My first book, Unlikely Teachers: Finding the Hidden Gifts in Daily Conflict consists of 28 stories dedicated to this theme. And my blog is filled with posts about gratitude as a path to center, and the people in my life who have shown me how to be thankful, even when there seems to be nothing to be thankful for.
And there are days, of course, when I forget to practice. I don't start the day with gratitude and I don't say "Thank you very much," when someone gets in my way. And that day isn't usually as easy or as fun. I notice what's hard and what's not good in my life, instead of what is.
But because I do practice most days, I usually find my way back. And sometimes I get reminded.
I was reminded recently by a movie. A few days ago I started reading Forever Young, a memoir by Hayley Mills (you know--Walt Disney--The Parent Trap?), and so I'm watching some of her movies now.
Besides The Parent Trap, Ms. Mills made other movies with Walt Disney, including Pollyanna.
The young Pollyanna is an orphaned 12-year-old girl who brings joy into the lives of everyone she meets by playing the "Glad Game"--which means looking for something to be glad about when she's sad.
She doesn't bring joy at first.
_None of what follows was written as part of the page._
Measured properties

Measurements on BiOI (P4/nmm, tetragonal) yield a density of 7.922 g/cm³. Measurements on NaH2PO4(H2O)2 (orthorhombic) yield a density of 1.91 g/cm³. By experiment, one obtains for (NH4)2MoO4 (monoclinic) a density of 2.28 g/cm³. Measurements on Na (cubic, 293 K) yield a density of 0.97 g/cm³. Measurements on CaTiO3 (Pnma, perovskite) yield a density of 4 g/cm³. By experiment, one obtains for Cu2SnS3 (monoclinic, X-ray density) a density of 4.708 g/cm³. By experiment, one obtains for LiTaO3 a density of 7.5 g/cm³. By experiment, one obtains for TlAg2Au3Sb10S10 (criddleite, synthetic, directly measured) a density of 6.86 g/cm³. By experiment, one obtains for SiO2 (P63/mmc, high tridymite, high-temperature form) a density of 2.17 g/cm³. Measurements on PdAl3 yield a density of 4.583 g/cm³. By experiment, one obtains for Ca3Fe2Si3O12 (Ia-3d, garnet, given as specific gravity) a density of 3.86 g/cm³. By experiment, one obtains for CsI (Tl-activated, about 0.1 mol%) a density of 4.5 g/cm³. Measurements on Tm (hexagonal, 298 K) yield a density of 9.32 g/cm³. Measurements on SiO2 (specific gravity) yield a density of 2.66 g/cm³. By experiment, one obtains for Li12Si7 (Pnma) a density of 1.541 g/cm³. By experiment, one obtains for Tl6PbI10 (P-62c) a density of 6.87 g/cm³. Measurements on BaFeSi4O10 (P4/ncc, gillespite) yield a density of 3.402 g/cm³. By experiment, one obtains for BaHAsO4(H2O) (orthorhombic) a density of 3.93 g/cm³. Measurements on CoS2 (Pa-3, cattierite, natural mineral, minor Ni and Fe) yield a density of 4.82 g/cm³. Measurements on K3Na(CrO4)2 (hexagonal) yield a density of 2.767 g/cm³. Measurements on Cr (initial density of shock-wave samples) yield a density of 7.1 g/cm³. By experiment, one obtains for Pb (Fm-3m, fcc, 99.94% Pb, copper-bearing, 293 K) a density of 11.34 g/cm³. By experiment, one obtains for Pt (fcc, 293 K) a density of 21.4 g/cm³. Measurements on Bi (native bismuth) yield a density of 9.8 g/cm³.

Mostly the townsfolk cast a cynical eye on Pollyanna, and some do their best to make her life as difficult as possible. She stays with her Aunt Polly, who tolerates her but doesn't really want to hear about the "Glad Game". She wants her niece to behave like a well-bred young lady. Fun is not part of the equation.
What I love about the movie is how Pollyanna gradually wins everyone over by simply living her game. She is the glad game, and in the end she is given her own gift in return, just when she needs it most.
It's a Practice
This is what I mean when I write and talk about a "practice." A practice can be something like aikido, yoga, or meditation. It can also be a way of living, being, and seeing life. A path. Like the path of gratitude.
I lose my way often, stray from the path, sometimes for a quite a while. And I come back. And life is easier, happier, lighter and more generous. I'm more generous.
I'm not giving you bullet points today. You know how to do it--to be thankful. Just start by saying "Thank you very much" and looking for something to be grateful for.
Are you healthy today? Do you have enough to eat and a roof over your head? Are you able to read this post? Name one thing and start there. Look for one thing again tomorrow. It's a practice.
Oh, and Happy Thanksgiving!!! See you in December!